== About this exercise ==
According to the notes on analytics for microfrontends, which format is the section on potential implementations intended to be moved to at some point?

Exploring Analytics for Microfrontends

Exploring Business Requirements

High-level business requirement questions:

- What are the business requirements for tracking events for the header?
- What are the business requirements for generic event tracking?
- What is the overlap?

Notes

  • Gabe Mulley (Deactivated)'s experience is that:
    • Even events designed specifically for a particular analysis are nearly always tweaked to get them right, and legacy data from before the tweak is rendered useless.
    • It is possible, but unlikely, that general data would be useful because there are too many variables (e.g. what did that event mean at that particular time, since things can move).
      • Given this, general collection only makes sense if it is really cheap (infrastructure, design time, architecturally, etc.)
  • Events tracked through Segment (not direct to GA)

Additional related questions:

  • Where would generic event handling be good enough?
  • For the shared header, what tracking events are required?
    • Is it important to have any consistency across headers?
    • Would the name need to change per event?
    • Do we need to know what Front-end Application we are in?
    • What other data?
    • Category and label? Mobile? Link? Other properties?
    • Would a generic solution solve this?

Example Header Events (Prospectus):

User Menu and Site Navigation:

window.analytics.track('edx.bi.link.header_navigation.clicked', {
  category: 'navigation',
  label,
  link: event.currentTarget.href,
  mobile: false,
});

analyticsAllSearch() {
window.analytics.track('edx.bi.user.search.submitted', {
  category: 'search',
});
}

analyticsSearch(label) {
window.analytics.track('edx.bi.user.query.submitted', {
  category: 'search',
  label,
});


Footer:

window.analytics.track('edx.bi.footer.link', {
  category: 'outbound_link',
  label: $link.attr('href')
});


Exploring Potential Implementations

The intention is to move this to an RST doc at some point.  If we need/want to capture comments sooner rather than later, I can do that sooner rather than later.


This section details some exploration regarding both our microfrontend apps and for shared components.

Background

The LMS provides the ability to send events to Segment or to the tracking log (and potentially on to Segment).  At this time, these docs do not yet cover events that go to the tracking log.

Regarding front-end library selections for analytics, different microfrontend applications have selected different libraries.  Given that, each library needs to be reviewed in relation to the functionality it is providing.

Setting up Segment for a new Microfrontend

/wiki/spaces/AN/pages/938705325

Identify User

When using Segment, we need to call window.analytics.identify() with the appropriate user identification details.

== Given data ==
Computed values

3C-SiC (F-43m), P on C's site, charge +1, no free-carrier scattering, 1e20 defects/cm³ / PBEsol (partly with r2SCAN force constants) + T-matrix and Boltzmann transport (remark: the same calculation in r2SCAN missed its lab check on dopants that give free carriers; may not be converged in the phonon mesh) / LTC at 300 K with the defect modelled solely by its mass difference ΔM 381 W/mK
wurtzite aluminium nitride (P63mc), P(i) center, charge -1, no free-carrier scattering, 1e20 defects/cm³, averaged over directions / PBEsol (partly with r2SCAN force constants) + T-matrix and Boltzmann transport (remark: the same calculation in r2SCAN missed its lab check on dopants that give free carriers; the defect's scattering is probably a little low) / κ_lat at 300 K with boundary scattering (L = 20 nm) 23.6 W/mK / κ_lat at 300 K with boundary scattering (L = 100 nm) 41.5 W/mK / κ_lat at 300 K with boundary scattering (L = 1000 nm) 56.7 W/mK
alpha-Al2O3 (R-3c), Hf on Al's site, neutral, 1 unpaired electron, averaged over directions / r2SCAN + T-matrix and Boltzmann transport (remark: this method missed its lab check; leaves out scattering by the defect's spin or reorientation; may not be converged in the phonon mesh) / lattice thermal conductivity κL (300 K, 1e17 defects/cm³) 39.5 W/mK / lattice thermal conductivity κL (300 K, 1e18 defects/cm³) 39.0 W/mK / phonon contribution to the thermal conductivity at 300 K with 1 × 10¹⁹ defects per cm³ 36.3 W/mK / phononic thermal conductivity at 300 K with 1 × 10²⁰ defects per cubic centimeter 26.9 W/mK / 300 K lattice thermal conductivity at a defect density of 1E21 cm-3 11.5 W/mK
rutile germanium oxide, F(O) center, charge +1, no free-carrier scattering, 1e20 defects/cm³, averaged over directions / PBEsol (partly with r2SCAN force constants) + T-matrix and Boltzmann transport (remark: the same calculation in r2SCAN missed its lab check on dopants that give free carriers; the defect's scattering is probably a little low) / κ_lat at 300 K with boundary scattering (L = 20 nm) 13.0 W/mK / κ_lat at 300 K with boundary scattering (L = 100 nm) 22.8 W/mK / κ_lat at 300 K with boundary scattering (L = 1000 nm) 34.0 W/mK
C (carbon) (Fd-3m), S(C) center, charge +2, no free-carrier scattering, 1e20 defects/cm³ / HSE06 (partly with r2SCAN force constants) + T-matrix and Boltzmann transport (remark: the same calculation in r2SCAN missed its lab check on dopants that give free carriers; from a small supercell, whose images affect the defect strongly) / LTC at 300 K with the defect modelled solely by its mass difference ΔM 1070 W/mK / κ_lat at 300 K with the defect modeled as a pure force-constant perturbation 1820 W/mK
β-gallia (C2/m), vacant Ga lattice site, tetrahedral Ga site, charge -3, no free-carrier scattering, 1e20 defects/cm³, axes b < c < a / PBEsol (partly with r2SCAN force constants) + T-matrix and Boltzmann transport (remark: the same calculation in r2SCAN missed its lab check on dopants that give free carriers; the defect's scattering is probably a little low; the change in the bonds probably reaches beyond the atoms calculated; a lower structure may have been missed; this charge state may not be the stable one) / lattice thermal conductivity along the a axis at 300 K 9.75 W/mK / κph (∥ b, T = 300 K) 14.9 W/mK / κph (⊥ ab, T = 300 K) 12.3 W/mK
diamond cubic elemental silicon, Zr(Si) center, neutral, Zr relaxed off the site, 1e20 defects/cm³ / r2SCAN + T-matrix and Boltzmann transport (remark: this method missed its lab check) / LTC at 300 K with the defect modelled solely by its mass difference ΔM 89.9 W/mK / κ_lat at 300 K with the defect modeled as a pure force-constant perturbation 80.1 W/mK
β-trisilicon tetranitride / r2SCAN + Boltzmann transport (3- and 4-phonon and isotope scattering) (remark: this method missed its lab check; this method makes the pure crystal's conductivity far too high) / lattice thermal conductivity perpendicular to the c axis at 300 K 141 W/mK / c-axis lattice thermal conductivity κL at 300 K 333 W/mK [experimental value: thermal conductivity = 180 W/(m K) (along c, 300 K)]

== Your response ==
An RST doc.